Page extract:
==================================================
Reviewed-by: Joseph Qi <joseph.qi@linux.alibaba.com>

> ---
> Changes in v2:
> - Validate bg_list.l_count against ocfs2_extent_recs_per_gd(sb).
> - Bound bg_list.l_next_free_rec by bg_list.l_count.
> - Update the changelog text to explain the l_count validation.
> ---
>  fs/ocfs2/suballoc.c | 25 +++++++++++++++++++++++++
>  1 file changed, 25 insertions(+)
> 
> diff --git a/fs/ocfs2/suballoc.c b/fs/ocfs2/suballoc.c
> index 6ac4dcd54588..29a8a878c2df 100644
> --- a/fs/ocfs2/suballoc.c
> +++ b/fs/ocfs2/suballoc.c
> @@ -196,6 +196,31 @@ static int ocfs2_validate_gd_self(struct super_block *sb,
>  			 8 * le16_to_cpu(gd->bg_size));
>  	}
>  
> +	/*
> +	 * For discontiguous block groups, validate the on-disk extent list
> +	 * against the maximum number of extent records that can physically
> +	 * fit in a single block.
==================================================
Task requirements:
**a)** According to the ocfs2 patch excerpt, which field is bg_list.l_next_free_rec bounded by in v2?
**b)** List every change given under "Changes in v2:" in the ocfs2 patch excerpt.
==================================================
First-principles data

Task: estimate the sX-LDA result for hexagonal NaBaAs (sodium barium arsenide) (P63/mmc) (remark: doubtful: the gap is so narrow that the bands may be crossed or inverted).
Answer: computed smallest direct gap 0.059 eV

Task: estimate the r2SCAN+D4 result for CuGaSSe (I212121).
Answer: computed smallest direct gap 0.975 eV
Measurements on CuGaSSe (I-42d) find a band gap of 2.08 eV (experimental value quoted from Samanta).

Calculated properties

β-Si3N4(0001) with 6.0 NH2 and 6.0 NH per nm², surface N atom (bonded to 2 H and 2 Si; donating 2 H bonds to N; 1.4 Å below the adsorbate-free surface's top heavy atom) beside the adsorbed product of the step N-MoCl4* + N2H4 → N-MoCl3(NHNH2)* + HCl (earlier: MoCl5 binds at N-H and loses Cl as HCl), coverage 0.67 per nm² / r2SCAN+rVV10 (remark: the product may have lower forms) / length of the N–H bond: 1.05 Å / d_min(N–Si): 1.80 Å / max. N-Si bond distance: 1.82 Å / shortest H···N distance as hydrogen-bond donor: 1.75 Å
==================================================
Task-by-task results:
**a)** bg_list.l_count

**b)**
- Validate bg_list.l_count against ocfs2_extent_recs_per_gd(sb).
- Bound bg_list.l_next_free_rec by bg_list.l_count.
- Update the changelog text to explain the l_count validation.